= WORK TO COMPLETE =
With the first line below as the start and the line containing "barium gadolinium chloride" as the end, copy every line between them exactly, ends included.

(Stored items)
----------------
MgNiGeO4 (space group #62) / r²SCAN+U / E_f -2.10 eV atom⁻¹
YRhZn (space group Pnma) / r2SCAN meta-GGA / E_f -0.75 eV atom⁻¹
Sc4N2S3 (space group C2/m) / HSE06 hybrid DFT / calculated bandgap 2.42 eV
Ca4Zr4Ge7O25(CO3) (space group #1), no spin / r2SCAN meta-GGA / E_f -2.62 eV atom⁻¹
Cu3PS4 (space group Pmn21) / r2SCAN meta-GGA / crystal density 4.24 g/cm^3 / E_hull (compound itself excluded from the hull) -64 meV atom⁻¹ / cohesion energy 3.73 eV atom⁻¹
scandium aluminum oxide (Sc6Al2O) (space group #225) / r2SCAN meta-GGA / E_surf for the lowest-energy termination of the most easily formed face 1.22 J/m2 / work function of the most stable termination of the lowest-energy surface 3.23 eV
titanium iron antimonide (Ti16Fe15Sb) (space group #225) / r2SCAN meta-GGA / average volume per atom 14.0 Å3/atom
ordered In1.9375Ga0.0625O3 (space group #146) / r²SCANh / calculated bandgap 2.69 eV
CuBC4N4 (space group #215) / r²SCAN+rVV10 / modulus of rigidity (G) 6 GPa / elastic modulus (E) 18 GPa
AgCuCdSiSe4 (space group #82) / HSE06 with spin-orbit coupling / calculated bandgap 1.31 eV
barium gadolinium chloride (BaGdCl5) (space group #15) / r²SCAN+U ΔSCF / Ce³⁺ Stokes shift 0.14 eV
ordered AgInSe1.5S0.5 (space group #5), substitutional Zn on the In site / a hydrogen-like model (on r²SCAN+rVV10's band mass) (remark: a hydrogen-like estimate) / acceptor energy level EA measured from the top of the valence band 0.04 eV / depth ΔE of the deepest defect level from the closer of Ec and Ev 0.04 eV
A15 V3Pd (space group Pm-3n), (221) surface / r2SCAN meta-GGA / surface energy γ 2.59 J/m2
In4SbSe3 (space group #139) / r²SCAN+rVV10 / modulus of rigidity (G) 26 GPa / elastic modulus (E) 69 GPa
ZnRh2O4 spinel / r²SCAN+U, scaled to measurement / Mn²⁺ emission energy (r2SCAN+U) 2.16 eV
lammerite (Cu3(AsO4)2) (space group P21/c), (010) surface / r2SCAN meta-GGA / surface energy γ 0.55 J/m2
hafnium copper silicide (Hf4CuSi4) (space group #12), (001) surface / r2SCAN meta-GGA / surface energy γ 2.00 J/m2
Sc2Ni3Ru intermetallic (space group #194), (20-21) surface / r2SCAN meta-GGA / surface energy γ 2.09 J/m2
tantalum cobalt boride (TaCo2B3) (space group #62) / r2SCAN meta-GGA / modulus of rigidity (G) 193 GPa / elastic modulus (E) 475 GPa
Ca2AlO3Br (space group #129) / r2SCAN meta-GGA / crystal density 3.74 g/cm^3 / E_hull (compound itself excluded from the hull) 10 meV atom⁻¹ / cohesion energy 5.60 eV atom⁻¹
double perovskite Ba2YSbO6 (space group Fm-3m) / HSE06 with spin-orbit coupling where it matters, at 300 K / n-type DOS effective mass md* at the HSE06 level 0.40 m_e
Pu2Ir3Ga (space group R-3m) / r2SCAN meta-GGA (remark: the magnetic order is undecided) / total magnetic moment per atom 1.65 μB per atom
wurtzite-stannite Cu2CdGeSe4 / r²SCAN+rVV10 / bulk modulus B 66 GPa
lutetium titanium oxide (Lu2TiO5) (space group #63) / r2SCAN meta-GGA / crystal density 7.15 g/cm^3 / E_hull (compound itself excluded from the hull) 64 meV atom⁻¹ / cohesion energy 7.08 eV atom⁻¹
Ta3Al2C (space group P4132), (110) surface / RPBE / nitrogen adsorption energy calculated with the RPBE functional -1.67 eV
CrTa2O6 (space group P42/mnm), (110) surface / HSE06, as a correction to r²SCAN+rVV10 (remark: the crystal distorts in a learned potential) / ionization energy (HSE06) 5.07 eV / electron affinity χ of the lowest-energy surface calculated with HSE06 4.05 eV
manganese cobalt germanide (Mn6Co5Ge) (space group #65) / r2SCAN meta-GGA / root-mean-square band velocity at EF 2.87 10⁵ m/s / a-axis plasma energy ħω_p 3.15 eV / b-axis plasma frequency 3.03 eV / intraband plasma frequency for c-axis polarisation 3.18 eV
In31MoTe16S32 (space group #8) / r²SCAN+rVV10 (remark: the magnetic order is undecided) / total magnetic moment per atom 0.04 μB per atom
TiSiO4 (space group Cmmm) / HSE06 hybrid DFT / average volume per atom 9.0 Å3/atom
Ca5Pb2SbBr16 (space group #1) / HSEsol (remark: the magnetic order is undecided) / largest local moment 0.37 μB / saturation magnetisation μ_0M_s 0.01 T / energetic preference for ferromagnetism over the lowest-lying alternative ordering 0.0 meV per magnetic atom
Cu8Mg16PtIn7Se32 (space group #1) / r²SCAN+rVV10 / E_f -0.92 eV atom⁻¹
tin vanadium oxide (SnVO4) (space group #109) / r²SCAN+U+rVV10 / largest local moment 0.84 μB / saturation magnetisation μ_0M_s 0.00 T / energetic preference for ferromagnetism over the lowest-lying alternative ordering -1 meV per magnetic atom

According to r²SCAN, Pd$_{2}$Pt$_{3}$In$_{2}$ (space group C2/m) has a resistivity–mean free path product along the worst axis of 15.0 ×10⁻¹⁶ Ω m².

At the r²SCAN level, Sc2W4Zn3C3 (space group C2/c) shows a mean net atomic charge of Sc from Bader analysis of 1.60 e, a mean net atomic charge of W from Bader analysis of 0.82 e, a mean net atomic charge of Zn from Bader analysis of -0.43 e and a mean net atomic charge of C from Bader analysis of -1.72 e.

At the r²SCAN level, Sr$_{2}$PdPtZn (space group Imm2) shows a CIELAB lightness of 73, an a* of -3, a CIELAB b* (+ yellow, − blue) of 3 and a chroma (C*$_{ab}$) of 4.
----------------
= ANSWER TO THE EXERCISE =
MgNiGeO4 (space group #62) / r²SCAN+U / E_f -2.10 eV atom⁻¹
YRhZn (space group Pnma) / r2SCAN meta-GGA / E_f -0.75 eV atom⁻¹
Sc4N2S3 (space group C2/m) / HSE06 hybrid DFT / calculated bandgap 2.42 eV
Ca4Zr4Ge7O25(CO3) (space group #1), no spin / r2SCAN meta-GGA / E_f -2.62 eV atom⁻¹
Cu3PS4 (space group Pmn21) / r2SCAN meta-GGA / crystal density 4.24 g/cm^3 / E_hull (compound itself excluded from the hull) -64 meV atom⁻¹ / cohesion energy 3.73 eV atom⁻¹
scandium aluminum oxide (Sc6Al2O) (space group #225) / r2SCAN meta-GGA / E_surf for the lowest-energy termination of the most easily formed face 1.22 J/m2 / work function of the most stable termination of the lowest-energy surface 3.23 eV
titanium iron antimonide (Ti16Fe15Sb) (space group #225) / r2SCAN meta-GGA / average volume per atom 14.0 Å3/atom
ordered In1.9375Ga0.0625O3 (space group #146) / r²SCANh / calculated bandgap 2.69 eV
CuBC4N4 (space group #215) / r²SCAN+rVV10 / modulus of rigidity (G) 6 GPa / elastic modulus (E) 18 GPa
AgCuCdSiSe4 (space group #82) / HSE06 with spin-orbit coupling / calculated bandgap 1.31 eV
barium gadolinium chloride (BaGdCl5) (space group #15) / r²SCAN+U ΔSCF / Ce³⁺ Stokes shift 0.14 eV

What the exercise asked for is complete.